Composition Techniques
This module builds on the foundation of knowledge laid out in Music Skills Level 1, combining theory and practice with creative outcomes. This module is delivered in both a specialised and common format that develops your capacity to conceive musical ideas, and to manipulate them in inventive and individual ways. You learn how to develop musical materials into well-formed and coherent musical structures; and learn how to compose idiomatically for instruments within various styles.
Audio Ear Training
Audio Ear Training develops your aural awareness while working in the recording studio. Importantly, this skill is crucial for performers, composers and engineers so they can communicate with each other using the same language during the recording and mixing process; and especially so for engineers to mix and master recorded sound in post-production.
Post Production
This module concentrates on the final stages of the recording process in applying the mastering processes necessary for preparing a recording for commercial duplication. You work not only on music recordings but also on soundtracks for film, video or Internet productions and are thereby introduced to the concepts of synchronising audio and video using time-code.

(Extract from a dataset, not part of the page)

Computed values

Task: estimate the PBEsol+D3(BJ) result for neutral hydrogen at an interstitial site in tetragonal K2Na2SSe in P4mm (supercell of 24 atoms) (remark: doubtful).
Answer: calculated largest eigenvalue gap in the neighborhood of the Fermi level 0.806 eV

Contemporary Musical Culture
This module introduces major themes in Critical Theory and Aesthetics, and explores methodologies for reading a text. The module also explores and evaluates the cultural, ideological and stylistic influences that have merged from Asia, as well as the impact of external influences upon the Asian region.
Principal Study 3
The module builds on the foundation of Principal Study 1 and 2 by developing and refining your powers of interpretation and your ability to find creative links between the results of personal research, textual and musical analysis, scholarship, reflection and listening skills, and the process of performing.
Independent Workshop
The module allows you to form groups and ensembles that are either specialised or have students from a mixture of specialisms within one group from Level 3. It develops your ability to work as integrated members of a team, to respond to partnership and leadership, and to lead others in teamwork.
Production Project
You record a CD of works that showcases your capabilities as a performer, composer and/or music technology specialist. The module builds on the foundation of skills developed in Music Production and Post Production, enabling you to create recordings of your own work and mastering these to a professional standard of CD production.
Music Business
Music Business is a common module that develops your awareness about concepts and practices of career management, music promotion, and statutory functions of Music Business and the law; Contract Law; Intellectual Property Rights, and applying for arts funding. In addition, you will get an awareness of issues within the arts world: cultural policy, funding mechanisms, professional arts structures, and institutions and arts groups within the community.
Dissertation
Dissertation Module builds on the foundation laid in Music History and Contemporary Musical Culture to employ reasoning and logic in order to analyse data, and to formulate relevant arguments and hypotheses; strengthening the ability to express, interpret and discuss such analyses, arguments and hypotheses orally and in written form. This module focuses on advanced research and scholarly writing skills.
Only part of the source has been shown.